Once again, such issues must be struck out unless leave of the appellate court was obtained. Since no leave of this court was obtained before raising issues 1 and 2 in appellant’s brief, they must also be struck out. That should leave us with no issue for determination in this appeal. And when that occurs the whole appeal must be struck out as incompetent. (See Omagbemi v. Guinness (Nig.) Ltd. (1995) 2 NWLR (Pt. 371) 258 at 266 and 268.

However, before striking out this appeal, I have to observe that before the determination of the Habeas Corpus proceedings at the court below, the learned trial Judge had granted bail to the applicant in the sum of N50,000.00 and two sureties in like sum, and she was so released. However after dismissing her application, nothing was said about whether the bail was revoked or she was still to continue on that bail. It is now my respectful view that since none of the respondents had filed any counter-affidavit to contradict any of the averments in appellant’s affidavit or that a charge or information had then been filed against her in any court, the applicant’s affidavit stood unchallenged and she should therefore have been released unconditionally at that stage.

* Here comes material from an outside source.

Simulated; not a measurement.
{"material": "Ti₃Pt₅ on AlN(000-1)", "family": "contacts to nitride semiconductors", "design": {"semiconductor": "AlN", "face": "(000-1)", "contact": "Ti3Pt5"}, "name": "Ti₃Pt₅ on AlN(000-1)", "semiconductor": "AlN", "semiconductor_face": "(000-1)", "contact": "Ti3Pt5", "contact_structure": "relaxed from COD 1522192", "contact_space_group": "Ibam", "spin": "none, so any magnetic order is left out", "terminating_element": null, "segregated_element": null, "method": "Periodic cells of alternating semiconductor and contact, each with two interfaces and its own orientation of the contact, which takes the strain. The learned potential PET-MAD chose each cell's endings and arrangement. Our DFT code then relaxed all but the semiconductor's middle in r²SCAN (PAW, 480 eV). A barrier joins r²SCAN's Fermi level to the bulk's HSE06 band edges through the electrostatic potential in that middle, with spin–orbit coupling in the valence edge. It is the named face's, and the interface energy is the mean of that face's and the opposite one's. The interface energy is against the bulk semiconductor and the strained contact, whose strain energy is the learned potential's, at the chemical potentials given, which are in the middle of any range that is left free, and against the pure element for any added atoms. That with no reservoir has each cell at the potentials that favour it least, of those that the two crystals allow. A relaxation has settled once its forces are under 0.12 eV/Å and the next step promises under 0.03 eV, or once they are under 0.35 eV/Å and two steps have gained under 0.03 eV.", "check_against_measurements": {"summary": "This method failed its comparison with measurements on such contacts. Against published electron barriers of 13 contacts on GaN and AlN, it was 1.16 eV off (root mean square), though studies of n-type and p-type layers differ by more than that among themselves. Within one study, the difference between two contacts was 1.00 eV off, which is worse than the 0.42 eV of predicting none. AlGaN₂, BN, most compounds and interface energies are unchecked. That comparison came before the search was made to favour stoichiometric faces, and a rerun of most of its cases was still worse than predicting none. The calculated gaps of GaN and AlN are 3.15 and 5.61 eV, against a measured 3.43 (Liu et al., MRS Proceedings) and 6.02 (Physical Review B 82, 075208, 2010). So these values are this method's, and aren't known to be a real contact's.", "properties": {}}, "notes": ["with one cell, the barrier is that of the arrangement found, and another search could give a different one", "on this polar face the barrier is rough, as the potential's slope in the semiconductor's middle is followed in a straight line to the face", "every interface is clean and at 0 K; the search lets the outer 3 to 4 Å of each crystal mix, which for a reactive metal can take up most or all of the contact, as that may be only 11 Å thick", "the search is short and can miss the lowest arrangement, and the barriers have no image lowering or band bending", "the k-mesh is shifted to leave out the zone's centre, so states at a band's very edge aren't sampled; a negative barrier means that the Fermi level lies in the band, and its size is rough", "VASP supplied the band edges' small steps from the k-mesh to the true extrema, and the spin–orbit shift", "in choosing the cells, any more or less N than a stoichiometric face has was priced at whichever end of the semiconductor's range of chemical potentials favours it least", "the search could add or remove outer atoms, so the element that meets the contact needn't be the one that usually ends this face"], "electron_barrier_eV": 2.58, "hole_barrier_eV": 3.03, "hse06_band_gap_eV": 5.61, "interface_energy_J_per_m2": 2.25, "interface_energy_with_no_reservoir_J_per_m2": 2.25, "values_are": "means over the cells", "cells_without_a_result": 0, "barrier_standard_error_eV": 0.27, "barrier_standard_error_is": "from the 0.27 eV by which such a contact's cells usually scatter", "chemical_potentials_against_the_elements_eV": {"Al": -1.63, "N": -1.63, "Ti": -1.37, "Pt": -0.82}, "cells": [{"contact_face": "(031)",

Acting therefore by virtue of the general powers conferred on this court by Section 16 of our Court of Appeal Act, 1976, to do what the trial court should have done, it is hereby ordered that the applicant/appellant be released unconditionally from any custody she may happen to be in (whether Police or Prison Custody) forthwith.

Subject to the above order, the appeal of the appellant is declared to be incompetent for faulty formulation of issues, and is hereby struck out with no order as to costs.